**THE TASK**.
Using the web page on creating a storage plugin, decide whether each statement agrees with it. Reply yes or no for each, and quote the exact words that decide it. (a) Storage plugins usually go in the contrib module. (b) The package that Eclipse named org.storage.example should keep that name. (c) The config class provides the query-specific information as well as all the other configuration information.

**EXERCISE TEXT**.
§ §

Skip to content

Create a Storage Plugin

Paul Rogers edited this page Nov 14, 2019 · 22 revisions

Overview

To create a storage plugin, you must create a collection of classes that work in the planner and runtime:

  • Storage plugin
  • Storage plugin config
  • Default and optional nested schema definitions
  • Table definitions
  • Scan definitions, including one passed from the planner to the execution engine
  • Run-time record reader

Create the Project

Choose a name for your project. Let's call ours "example". Storage plugins typically go in the contrib module, in a subdirectory named storage-example.

To create the project in Eclipse:

  • Select the drill-contrib-parent node in the Eclipse Package Explorer.
  • Choose Maven → New Maven Module Project from the context menu.
  • Give your project the storage-example name.
  • Accept the other defaults and create the project.
  • Edit the resulting pom.xml file to add your needed dependencies. Use other storage plugins as a "cheat sheet" to see what is needed.
  • Edit drill-contrib-parent/pom.xml to verify your module appears in the module list. Add it if missing:
  <modules>
    ...
    <module>storage-example</module>
    <module>data</module>
    ...
  </modules>
  • (Review this part.) Get Eclipse to know about your project. Use File → Import → Existing Maven Projects. Select the Drill root. Your project should now appear in the Package Explorer as storage-example. (If this does not work, try selecting drill and Maven → Update Project.
  • Eclipse named your new package org.storage.example. Rename this package to org.apache.drill.exec.store.example.
  • Do the same for the test package.
  • Run the Maven-provided 'App' class to ensure everything works. Select the class name, then Debug as → Java Application from the context menu.
  • Delete the example App and AppTest classes.

Storage Plugin Class

The storage plugin class is Drill's main entry point to your plugin.

  • Create the storage plugin class in Eclipse. The initial file should look like this:
public class SumoStoragePlugin extends AbstractStoragePlugin {
  @Override
  public StoragePluginConfig getConfig() {
    // TODO Auto-generated method stub
    return null;
  }

  @Override
  public void registerSchemas(SchemaConfig schemaConfig, SchemaPlus parent)
      throws IOException {
    // TODO Auto-generated method stub
  }
}

We'll fill in each of these as we go. We'll start with a boilerplate method that says our plugin can read data:

  @Override
  public boolean supportsRead() { return true; }

Drill Config File

Create the plugin's config file:

  • Under your src folder, create a resources subfolder.
  • Select the resources folder in the Package Explorer, then, from the context menu: Build Path → Use as Source Folder.
  • Under resources, create drill-module.conf (easiest to just copy from another storage plugin such as OpenTSDB):
drill.classpath.scanning: {
  packages += "org.apache.drill.exec.store.example"
}

The above tells Drill about your storage plugin.

Storage Plugin Config Class

The config class provides all configuration information needed to execute your plugin, except the query-specific information.

  • Create the ExampleStoragePluginConfig class:
@JsonTypeName(ExampleStoragePluginConfig.NAME)

§ §

**ENTRIES SUPPLIED**.
Simulation summary

tetragonal TiCuAl<sub>2</sub> (P4/mmm, No. 123), in the ScCuAl<sub>2</sub> lattice
functional: PBEsol+DMFT
highest long-lived on-site d-electron moment in the paramagnetic (PM) phase: 0.212 μ_B
highest instantaneous on-site magnetic moment of the d electrons: 1.678 μ_B
quasiparticle mass enhancement factor m*/m<sub>b</sub>: 1.173

orthorhombic HfNi<sub>2</sub>Si<sub>2</sub> (Fmmm, No. 69)
functional: PBEsol+DMFT
highest long-lived on-site d-electron moment in the paramagnetic (PM) phase: 0.056 μ_B
highest instantaneous on-site magnetic moment of the d electrons: 0.963 μ_B
quasiparticle mass enhancement factor m*/m<sub>b</sub>: 1.135

cubic RbVF<sub>3</sub> (Pm-3m, No. 221)
functional: PBEsol+DMFT
highest long-lived on-site d-electron moment in the paramagnetic (PM) phase: 2.983 μ_B
highest instantaneous on-site magnetic moment of the d electrons: 3.013 μ_B

tetragonal RuAl<sub>2</sub> (I4/mmm, No. 139)
functional: PBEsol+DMFT
highest long-lived on-site d-electron moment in the paramagnetic (PM) phase: 0.000 μ_B
highest instantaneous on-site magnetic moment of the d electrons: 1.383 μ_B
quasiparticle mass enhancement factor m*/m<sub>b</sub>: 1.099

orthorhombic HfPdGeSi (Pmn2<sub>1</sub>, No. 31)
functional: PBEsol+DMFT
highest long-lived on-site d-electron moment in the paramagnetic (PM) phase: 0.015 μ_B
highest instantaneous on-site magnetic moment of the d electrons: 0.801 μ_B
quasiparticle mass enhancement factor m*/m<sub>b</sub>: 1.007

tetragonal La<sub>2</sub>Mn<sub>2</sub>O<sub>3</sub>Te<sub>2</sub> (I4/mmm, No. 139), under biaxial strain of -0.8% in the (100) plane
functional: PBEsol+DMFT
highest long-lived on-site d-electron moment in the paramagnetic (PM) phase: 4.769 μ_B
highest instantaneous on-site magnetic moment of the d electrons: 4.794 μ_B

rhombohedral Cd<sub>5</sub>Mn<sub>3</sub>Se<sub>4</sub>Te<sub>4</sub> (R3m, No. 160)
functional: PBEsol+DMFT
remark: not the ground state
highest long-lived on-site d-electron moment in the paramagnetic (PM) phase: 4.530 μ_B
highest instantaneous on-site magnetic moment of the d electrons: 4.570 μ_B

cubic ZrPdAgSn (F-43m, No. 216)
functional: PBEsol+DMFT
highest long-lived on-site d-electron moment in the paramagnetic (PM) phase: 0.004 μ_B
highest instantaneous on-site magnetic moment of the d electrons: 0.724 μ_B
quasiparticle mass enhancement factor m*/m<sub>b</sub>: 1.005

tetragonal MgSc<sub>3</sub>Ru<sub>2</sub> (P4/mmm, No. 123)
functional: PBEsol+DMFT
highest long-lived on-site d-electron moment in the paramagnetic (PM) phase: 0.000 μ_B
highest instantaneous on-site magnetic moment of the d electrons: 1.427 μ_B
quasiparticle mass enhancement factor m*/m<sub>b</sub>: 1.029

cubic Laves phase ZrCo<sub>2</sub>
functional: PBEsol+DMFT
highest long-lived on-site d-electron moment in the paramagnetic (PM) phase: 0.231 μ_B
highest instantaneous on-site magnetic moment of the d electrons: 1.479 μ_B
quasiparticle mass enhancement factor m*/m<sub>b</sub>: 1.410

1T-palladium diselenide (P-3m1, No. 164)
functional: PBEsol+DMFT
highest long-lived on-site d-electron moment in the paramagnetic (PM) phase: 0.018 μ_B
highest instantaneous on-site magnetic moment of the d electrons: 0.954 μ_B
quasiparticle mass enhancement factor m*/m<sub>b</sub>: 1.033

tetragonal TiNbO<sub>4</sub> (I-4m2, No. 119), ε_[001] = +1%, uniaxial
functional: PBEsol+DMFT
highest long-lived on-site d-electron moment in the paramagnetic (PM) phase: 0.771 μ_B
highest instantaneous on-site magnetic moment of the d electrons: 1.355 μ_B
quasiparticle mass enhancement factor m*/m<sub>b</sub>: 3.341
r2SCAN meta-GGA gives Sc₄BiSb₃Se₄ (I4mm) a mean atomic volume of 25 Å3/atom. MACE-MPA-0 (machine-learned potential) predicts that AuGaSe₂O₈ (C2/m) (remark: doubtful: it relaxed to a cell whose proportions differ from the given one's by over 8%) has a mean atomic volume of 18 Å3/atom. PET-OMat-S (machine-learned potential) gives ScAlGa (I4/mmm) a mean atomic volume of 19 Å3/atom. PET-OMat-S (machine-learned potential) predicts that Mg₂Rh₂P (P4/mbm) has a mean atomic volume of 16 Å3/atom. HSE06 hybrid DFT predicts that MnBiSbO₆ (P312) has a mean atomic volume of 13 Å3/atom. TM gives dimolybdenum nitride (P6₃/mmc) a mean atomic volume of 12 Å3/atom. Measurements on Mo2N (I41/amd) find a volume of 11.76 Å³/atom (diffraction). r2SCAN meta-GGA predicts that LuAl₃O₆ (R3) has a mean atomic volume of 10 Å3/atom. r2SCAN meta-GGA predicts that ordered Ba₀.₂Ca₀.₈O (C2/m) has a mean atomic volume of 15 Å3/atom. HSE06 hybrid DFT gives ordered Sc₂P₀.₅As₀.₅Bi (P2/m) a mean atomic volume of 23 Å3/atom. HSE06 hybrid DFT gives In₄Al₃As₂P₅ (R3m) a mean atomic volume of 24 Å3/atom. WC predicts that Mo₃W₂Al (P4/mmm) has a mean atomic volume of 16 Å3/atom. r2SCAN meta-GGA gives ordered AlP₀.₆As₀.₄ (Cm) a mean atomic volume of 21 Å3/atom. DFT (PBEsol) predicts that silver thioaluminate (P3m1) (-0.8% biaxial strain in the (11-20) plane) has a mean atomic volume of 18 Å3/atom. Experimentally, unstrained AgAlS2 (P3m1) has a volume of 18.14 Å³/atom (diffraction). r2SCAN meta-GGA gives CdRhF₆ (R3̄) a mean atomic volume of 14 Å3/atom. DFT-LDA gives Hf₂CB (I4₁/amd) a mean atomic volume of 13 Å3/atom. MS-B86bl predicts that SrPdAs (P63/mmc) has a mean atomic volume of 24 Å3/atom. SevenNet-l3i5 (machine-learned potential) gives KMg₄SbBi₂ (P4/mmm) a mean atomic volume of 32 Å3/atom. r2SCAN+SOC gives NbW₂MoC₄ (Cmm2) a mean atomic volume of 11 Å3/atom. SevenNet-0 (machine-learned potential) predicts that BaCaOS (P6₃mc) has a mean atomic volume of 26 Å3/atom. HSE06 hybrid DFT predicts that CV2 (P-3m1) (-2.4% uniaxial strain along [11-20]) has a mean atomic volume of 10 Å3/atom. In experiments on unstrained CV2 (Pbcn), the volume is 10.99 Å³/atom (diffraction). PET-OMat-S (machine-learned potential) gives ordered ZnS₀.₂₅Se₀.₇₅ (P3m1) (at 6 GPa) a mean atomic volume of 21 Å3/atom. DFT (PBEsol) predicts that Sc₂Au₂CdCu (I4/mmm) has a mean atomic volume of 18 Å3/atom. BLYP gives Mg₅VO₆ (C2/m) a mean atomic volume of 10 Å3/atom. DFT (PBEsol) predicts that Sc₆CuP₂ (P6̄2m) has a mean atomic volume of 18 Å3/atom.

§ §

**SOLUTION TO THIS EXERCISE**.
(a) Yes: "Storage plugins typically go in the contrib module".
(b) No: "Rename this package to org.apache.drill.exec.store.example."
(c) No: "except the query-specific information".